Taking a classic fairy tale and warping it into a modern flirtation of an average day-in-the-life of the residents of Central London, Soho Cinders brings us love, betrayal, sex and scandal.

A smokey yet colourfully washed light(Jack Weir) constantly transforms the set design (Justin Williams) of an open-ended Old Compton Street in traverse staging.

With a refreshed casting, we follow Robbie (Michael Mather) our Cinderella protagonist as he sashays through the exciting and pivotal online dating culture of today. Juxtaposing his impoverished lifestyle: living above a launderette with his two ugly stepsisters (Michaela Stern and Hollie Taylor) and sidekick Velcro (Livvy Evans) who know exactly how to push his buttons, we fall for the charms of the wealthy political candidate, James Prince (Lewis Asquith). It's not the classic meet-cute that we all know and love, in fact it gets quite grimm, but it is romantic, colourful and full of vim, with a musical score that Disney might even envy.

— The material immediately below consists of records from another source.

Relaxed structures from a DFT study of these cases:
- the reaction HfCl4 → HfCl3* + Cl* at a full inhibitor layer of 3-hexyne (bound by hexyne → C6H9* + ½ H2; 2.7 per nm²) on bare Cu(111)
- HfCl4 adsorbed on a full inhibitor layer of 3-hexyne (bound by hexyne → C6H9* + ½ H2; 2.7 per nm²), less one molecule per cell, on bare Cu(111)
- HfCl4 adsorbed on a full inhibitor layer of 3-hexyne (bound by hexyne → C6H9* + ½ H2; 2.7 per nm²) on bare Cu(111)

They can include metastable forms and reference structures, such as a clean host or a free molecule. Learned potentials proposed many of the starting structures, and made any amorphous part.

A slab (C18Cu108H27), relaxed in r2SCAN+rVV10 with the first 54 atoms held:
153
Lattice="13.0813 0 0 -6.5407 11.3288 0 0 0 25" pbc="T T F"
Cu 2.907 0 6
Cu 7.267 0 6
Cu 11.628 0 6
Cu 0.727 1.259 6
Cu 5.087 1.259 6
Cu 9.448 1.259 6
Cu -1.454 2.518 6
Cu 2.907 2.518 6
Cu 7.267 2.518 6
Cu 0.727 3.776 6
Cu 5.087 3.776 6
Cu 9.448 3.776 6
Cu -1.454 5.035 6
Cu 2.907 5.035 6
Cu 7.267 5.035 6
Cu -3.634 6.294 6
Cu 0.727 6.294 6
Cu 5.087 6.294 6
Cu -1.454 7.553 6
Cu 2.907 7.553 6
Cu 7.267 7.553 6
Cu -3.634 8.811 6
Cu 0.727 8.811 6
Cu 5.087 8.811 6
Cu -5.814 10.07 6
Cu -1.453 10.07 6
Cu 2.907 10.07 6
Cu 1.454 0 8.056
Cu 5.814 0 8.056
Cu 10.174 0 8.056
Cu -0.727 1.259 8.056
Cu 3.634 1.259 8.056
Cu 7.994 1.259 8.056
Cu 1.454 2.518 8.056
Cu 5.814 2.518 8.056
Cu 10.174 2.518 8.056
Cu -0.727 3.776 8.056
Cu 3.634 3.776 8.056
Cu 7.994 3.776 8.056
Cu -2.907 5.035 8.056
Cu 1.454 5.035 8.056
Cu 5.814 5.035 8.056
Cu -0.727 6.294 8.056
Cu 3.634 6.294 8.056
Cu 7.994 6.294 8.056
Cu -2.907 7.553 8.056
Cu 1.454 7.553 8.056
Cu 5.814 7.553 8.056
Cu -5.087 8.811 8.056
Cu -0.727 8.811 8.056
Cu 3.634 8.811 8.056
Cu -2.907 10.07 8.056
Cu 1.454 10.07 8.056
Cu 5.814 10.07 8.056
Cu 2.182 1.224 10.107
Cu 6.527 1.249 10.128
Cu 10.887 1.234 10.075
Cu 0.001 2.509 10.114
Cu 4.36 2.5 10.094
Cu 8.721 2.502 10.082
Cu -2.172 3.771 10.109
Cu 2.156 3.756 10.087
Cu 6.529 3.794 10.095
Cu -0.005 5.017 10.145
Cu 4.315 5.045 10.132
Cu 8.697 5.021 10.107
Cu -2.174 6.257 10.097
Cu 2.167 6.284 10.082
Cu 6.515 6.294 10.102
Cu 0.006 7.526 10.101
Cu 4.369 7.542 10.133
Cu 8.715 7.538 10.084
Cu -2.17 8.812 10.079
Cu 2.179 8.816 10.076
Cu 6.535 8.781 10.124
Cu 4.372 10.035 10.123
Cu -4.347 10.066 10.097
Cu -0.018 10.085 10.12
Cu -2.167 11.324 10.106
Cu 2.144 11.324 10.12
Cu 6.524 11.304 10.078
Cu 0.734 1.178 12.116
Cu 9.447 1.259 12.128
Cu 11.602 2.438 12.1
Cu 2.89 2.493 12.09
Cu 7.273 2.582 12.085
Cu 5.047 3.789 12.096
Cu 9.423 3.761 12.112
Cu -3.598 6.263 12.107
Cu -1.457 7.54 12.079
Cu 2.879 7.579 12.086
Cu -3.618 8.774 12.101
Cu 0.738 8.815 12.085
Cu -5.77 10.075 12.087
Cu 2.901 10.078 12.118
Cu 5.085 11.306 12.132
Cu 5.079 1.364 12.211
Cu 0.702 3.617 12.23
Cu -1.476 4.998 12.238
Cu 2.789 5.008 12.183
Cu 7.224 5.084 12.188
Cu 4.958 6.228 12.242
Cu 0.737 6.379 12.194
Cu 7.383 7.55 12.175
Cu -1.485 9.973 12.199
Cu -3.571 11.306 12.199
Cu 7.279 0.012 12.253
Cu 5.101 8.818 12.256
C 5.767 0.174 13.744
C -0.01 4.846 13.739
C 1.328 5.042 13.679
C 6.569 6.369 13.665
C 5.684 7.408 13.724
C -2.111 11.306 13.686
C 6.985 0.071 14.387
C -1.232 4.928 14.376
C 5.289 8.547 14.4
H 7.537 0.988 14.581
H -1.761 3.998 14.571
H 4.23 8.692 14.601
H 3.112 2.136 14.824
H 3.162 4.745 14.772
H 7.883 5.058 14.759
H -1.189 7.042 14.792
H 2.56 7.191 14.812
H 0.346 9.288 14.798
H 7.273 9.255 14.832
H -3.943 11.014 14.788
H 5.566 4.108 14.932
C 3.615 0.041 14.974
C 2.138 5.077 14.966
C 7.022 5.703 14.96
H -2.749 6.276 15.104
H 5.999 10.443 15.141
C -1.668 6.133 15.165
C 6.251 9.382 15.199
H 1.912 10.025 15.159
C 0.832 10.186 15.187
C 3.568 1.452 15.548
C 2.162 6.487 15.549
C 5.915 4.888 15.617
H 7.36 6.495 15.641
H 1.699 4.375 15.685
H -2.468 10.68 15.695
H 4.573 1.819 15.768
H 1.156 6.82 15.812
H 5.064 5.524 15.87
H -1.401 6.011 16.223
H 0.536 10.311 16.237
H 6.226 9.086 16.255
H 2.787 6.529 16.444
H 2.976 1.481 16.465
H 6.274 4.409 16.531

A slab (C18Cl4Cu108H27Hf), relaxed in r2SCAN+rVV10 with the first 54 atoms held:
158
Lattice="13.0813 0 0 -6.5407 11.3288 0 0 0 25" pbc="T T F"
Cu 2.907 0 6
Cu 7.267 0 6
Cu 11.628 0 6
Cu 0.727 1.259 6
Cu 5.087 1.259 6
Cu 9.448 1.259 6
Cu -1.454 2.518 6
Cu 2.907 2.518 6
Cu 7.267 2.518 6
Cu 0.727 3.776 6
Cu 5.087 3.776 6
Cu 9.448 3.776 6
Cu -1.454 5.035 6
Cu 2.907 5.035 6
Cu 7.267 5.035 6
Cu -3.634 6.294 6
Cu 0.727 6.294 6
Cu 5.087 6.294 6
Cu -1.454 7.553 6
Cu 2.907 7.553 6
Cu 7.267 7.553 6
Cu -3.634 8.811 6
Cu 0.727 8.811 6
Cu 5.087 8.811 6
Cu -5.814 10.07 6
Cu -1.453 10.07 6
Cu 2.907 10.07 6
Cu 1.454 0 8.056
Cu 5.814 0 8.056
Cu 10.174 0 8.056
Cu -0.727 1.259 8.056
Cu 3.634 1.259 8.056
Cu 7.994 1.259 8.056
Cu 1.454 2.518 8.056
Cu 5.814 2.518 8.056
Cu 10.174 2.518 8.056
Cu -0.727 3.776 8.056
Cu 3.634 3.776 8.056
Cu 7.994 3.776 8.056
Cu -2.907 5.035 8.056
Cu 1.454 5.035 8.056
Cu 5.814 5.035 8.056
Cu -0.727 6.294 8.056
Cu 3.634 6.294 8.056
Cu 7.994 6.294 8.056
Cu -2.907 7.553 8.056
Cu 1.454 7.553 8.056
Cu 5.814 7.553 8.056
Cu -5.087 8.811 8.056
Cu -0.727 8.811 8.056
Cu 3.634 8.811 8.056
Cu -2.907 10.07 8.056
Cu 1.454 10.07 8.056
Cu 5.814 10.07 8.056
Cu 8.691 0.001 10.126
Cu 2.176 1.215 10.135
Cu 6.523 1.248 10.114
Cu 10.884 1.223 10.067
Cu 0.026 2.497 10.088
Cu 4.362 2.5 10.093
Cu 8.738 2.502 10.121
Cu 2.154 3.752 10.084
Cu 6.537 3.797 10.093
Cu 10.88 3.791 10.088
Cu 0.005 5.018 10.094
Cu 4.318 5.044 10.119
Cu 8.696 5.006 10.149
Cu -2.179 6.261 10.092
Cu 2.156 6.283 10.09
Cu 6.516 6.296 10.102
Cu 0.003 7.526 10.101
Cu 4.368 7.541 10.122
Cu 8.712 7.538 10.09
Cu -2.17 8.802 10.082
Cu 2.177 8.813 10.069
Cu 6.543 8.78 10.111
Cu 4.378 10.043 10.133
Cu -4.347 10.066 10.095
Cu -0.02 10.081 10.106
Cu -2.164 11.321 10.102
Cu 6.518 11.322 10.134
Cu 11.622 2.502 11.983
Cu 9.459 1.241 12.149
Cu 2.907 2.51 12.084
Cu 7.256 2.576 12.06
Cu 5.054 3.795 12.088
Cu -3.585 6.275 12.106
Cu -1.46 7.524 12.097
Cu 2.862 7.561 12.079
Cu -3.614 8.772 12.104
Cu 0.732 8.816 12.075
Cu 2.886 10.033 12.096
Cu -5.756 10.062 12.085
Cu 7.266 0.004 12.211
Cu 0.75 1.199 12.215
Cu 5.077 1.369 12.219
Cu 0.702 3.657 12.206
Cu 9.455 3.772 12.221
Cu -1.39 5.003 12.193
Cu 2.786 4.999 12.155
Cu 7.207 5.1 12.21
Cu 4.939 6.228 12.225
Cu 0.702 6.39 12.241
Cu 7.384 7.542 12.188
Cu 5.122 8.796 12.211
Cu -1.482 9.955 12.184
Cu -3.548 11.295 12.206
Cu 5.092 11.308 12.183
C 1.372 5.014 13.642
C 5.803 0.171 13.713
C -0.011 5.074 13.734
C 6.501 6.323 13.698
C 5.69 7.426 13.676
C -2.075 11.268 13.68
Cl 10.528 0.411 14.341
C 7.012 0.036 14.362
C 5.374 8.578 14.373
H -2.576 6.098 14.485
H 7.607 0.928 14.552
Cl 9.24 3.489 14.592
H 6.32 3.695 14.632
H 3.274 4.709 14.602
H 4.33 8.804 14.577
Cl 0.723 1.683 14.672
Hf -1.459 2.819 14.702
H 2.713 7.152 14.723
H 0.252 9.268 14.806
H -3.904 11.115 14.82
C 2.266 5.045 14.865
H 7.413 9.043 14.87
C -0.781 4.96 14.986
C -2.839 11.278 14.998
H 7.931 5.621 15.117
C 6.849 5.76 15.072
H 1.876 9.915 15.113
H 6.291 10.409 15.058
H 3.625 2.102 15.168
C 6.401 9.33 15.168
C 0.809 10.138 15.163
C -1.817 6.04 15.273
H -1.348 7.032 15.335
C 6.154 4.447 15.411
H 5.077 4.592 15.509
C 2.343 6.443 15.473
H 1.89 4.323 15.602
H -2.483 10.416 15.578
C 3.916 1.241 15.777
H -0.098 4.884 15.847
H 6.584 6.51 15.826
H 1.359 6.789 15.794
H 4.966 1.364 16.051
H -2.331 5.841 16.216
H 6.279 9.107 16.235
H 0.557 10.302 16.218
H 3.02 6.464 16.33
H 6.534 4.048 16.354
H 3.312 1.251 16.686
Cl 11.452 2.481 17.031

Relaxed structures: Ga5Al3N8

A uniaxial stress strained Ga5Al3N8 along [1-100]. Positive strain is tensile. The atoms and the rest of the lattice relaxed, so that the only stress is the imposed one.

Ga5Al3N8 (P3m1), -1% uniaxial strain along [1-100], relaxed in PBEsol (VASP):
{"group": "Cm", "cell": {"a": 5.41, "b": 3.166, "c": 20.497, "beta": 90.0}, "sites": [["Al", "2a", 0.1671, 0.5, 0.876], ["Al", "2a", 0.333, 0, 0.5001], ["Al", "2a", 0.3331, 0, 0.9973], ["Ga", "2a", 0.167, 0.5, 0.6249], ["Ga", "2a", 0.1671, 0.5, 0.122], ["Ga", "2a", 0.1672, 0.5, 0.3763], ["Ga", "2a", 0.3328, 0, 0.7521], ["Ga", "2a", 0.3329, 0, 0.249], ["N", "2a", 0.1679, 0.5, 0.7202], ["N", "2a", 0.1679, 0.5, 0.4719], ["N", "2a", 0.1681, 0.5, 0.2173], ["N", "2a", 0.1681, 0.5, 0.9685], ["N", "2a", 0.3318, 0, 0.5927], ["N", "2a", 0.3319, 0, 0.0898], ["N", "2a", 0.332, 0, 0.3444], ["N", "2a", 0.3321, 0, 0.8477]]}

Ga5Al3N8 (P3m1), -0.5% uniaxial strain along [1-100], relaxed in PBEsol (VASP):
{"group": "Cm", "cell": {"a": 5.438, "b": 3.16, "c": 20.48, "beta": 90.0}, "sites": [["Al", "2a", 0.1669, 0.5, 0.876], ["Al", "2a", 0.3331, 0, 0.5001], ["Al", "2a", 0.3332, 0, 0.9972], ["Ga", "2a", 0.1668, 0.5, 0.6248], ["Ga", "2a", 0.1669, 0.5, 0.1219], ["Ga", "2a", 0.1669, 0.5, 0.3762], ["Ga", "2a", 0.3331, 0, 0.752], ["Ga", "2a", 0.3331, 0, 0.249], ["N", "2a", 0.1673, 0.5, 0.4719], ["N", "2a", 0.1673, 0.5, 0.7203], ["N", "2a", 0.1674, 0.5, 0.2174], ["N", "2a", 0.1674, 0.5, 0.9686], ["N", "2a", 0.3326, 0, 0.5927], ["N", "2a", 0.3326, 0, 0.0898], ["N", "2a", 0.3327, 0, 0.3444], ["N", "2a", 0.3327, 0, 0.8477]]}

Ga5Al3N8 (P3m1), +0.5% uniaxial strain along [1-100], relaxed in PBEsol (VASP):
{"group": "Cm", "cell": {"a": 5.492, "b": 3.15, "c": 20.445, "beta": 90.0}, "sites": [["Al", "2a", 0.1665, 0.5, 0.5], ["Al", "2a", 0.1666, 0.5, 0.9971], ["Al", "2a", 0.3335, 0, 0.8759], ["Ga", "2a", 0.1664, 0.5, 0.7519], ["Ga", "2a", 0.1665, 0.5, 0.2488], ["Ga", "2a", 0.3335, 0, 0.6247], ["Ga", "2a", 0.3335, 0, 0.1218], ["Ga", "2a", 0.3336, 0, 0.3761], ["N", "2a", 0.1659, 0.5, 0.5928], ["N", "2a", 0.166, 0.5, 0.0899], ["N", "2a", 0.166, 0.5, 0.3445], ["N", "2a", 0.1661, 0.5, 0.8478], ["N", "2a", 0.3339, 0, 0.7204], ["N", "2a", 0.3339, 0, 0.472], ["N", "2a", 0.334, 0, 0.9687], ["N", "2a", 0.334, 0, 0.2175]]}

Ga5Al3N8 (P3m1), +1% uniaxial strain along [1-100], relaxed in PBEsol (VASP):
{"group": "Cm", "cell": {"a": 5.52, "b": 3.146, "c": 20.426, "beta": 90.0}, "sites": [["Al", "2a", 0.1663, 0.5, 0.4999], ["Al", "2a", 0.1665, 0.5, 0.997], ["Al", "2a", 0.3337, 0, 0.8758], ["Ga", "2a", 0.1662, 0.5, 0.7518], ["Ga", "2a", 0.1663, 0.5, 0.2488], ["Ga", "2a", 0.3336, 0, 0.6247], ["Ga", "2a", 0.3337, 0, 0.1217], ["Ga", "2a", 0.3338, 0, 0.376], ["N", "2a", 0.1653, 0.5, 0.5929], ["N", "2a", 0.1654, 0.5, 0.09], ["N", "2a", 0.1654, 0.5, 0.3446], ["N", "2a", 0.1655, 0.5, 0.8479], ["N", "2a", 0.3345, 0, 0.4721], ["N", "2a", 0.3345, 0, 0.7204], ["N", "2a", 0.3346, 0, 0.9687], ["N", "2a", 0.3346, 0, 0.2175]]}

Ga5Al3N8 (P3m1), +1% uniaxial strain along [1-100], other dimensions held, relaxed in PBEsol (VASP):
{"group": "Cm", "cell": {"a": 5.52, "b": 3.155, "c": 20.463, "beta": 90.0}, "sites": [["Al", "2a", 0.1664, 0.5, 0.5001], ["Al", "2a", 0.1665, 0.5, 0.0029], ["Al", "2a", 0.3336, 0, 0.1242], ["Ga", "2a", 0.1663, 0.5, 0.2482], ["Ga", "2a", 0.1664, 0.5, 0.7512], ["Ga", "2a", 0.3335, 0, 0.3753], ["Ga", "2a", 0.3336, 0, 0.8783], ["Ga", "2a", 0.3337, 0, 0.624], ["N", "2a", 0.1656, 0.5, 0.4071], ["N", "2a", 0.1657, 0.5, 0.91], ["N", "2a", 0.1657, 0.5, 0.6554], ["N", "2a", 0.1658, 0.5, 0.1521], ["N", "2a", 0.3342, 0, 0.2796], ["N", "2a", 0.3343, 0, 0.5279], ["N", "2a", 0.3343, 0, 0.0313], ["N", "2a", 0.3343, 0, 0.7825]]}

Most numbers stand alone as spectacles without particularly developing character or storyline, subsequently the whole show just feels like one big party. Directed by Will Keith and Choreographed by Adam Haigh, the talented ensemble and their exhausting energy compliment the main cast gloriously, perhaps showing them up in part. Several scenes reveal clunky direction as cast members look uncomfortable on the stage and seem to have no clear objective. Hopefully this is just a reflection of the new recruits finding their feet and not just aimlessness encouraged by a shallow script.

Music (George Stiles) and Lyrics (Anthony Drewe) are fun and full of brilliant vocal moments and silly, sexy one-liners, nevertheless, there are an uncomfortable amount of pop culture similes or metaphors and an abundance of on-the-nose description and exposition. Though there was very warm and familiar sentiment in some numbers, it was let down by the underdeveloped character exploration and did not strike many emotional chords.

The character line-up is composed of different pairings, all with unique and contrasting relationships, yet the audience never gets to experience those with many missed opportunities of nuance. Stern and Taylor have the most on-stage chemistry as the stepsisters, beautifully bellowing their outrageously raunchy performances and serving both ends of the difficult staging.

Soho Cinders are by no means a work of genius, but it does serve its purpose effortlessly. Pure entertainment with a soundtrack worth replaying. Despite glimpsing into the shabby chic areas of London's labyrinth it is always a breath of clean air to see a representation of sexuality and equality presented onstage satirically and unashamedly.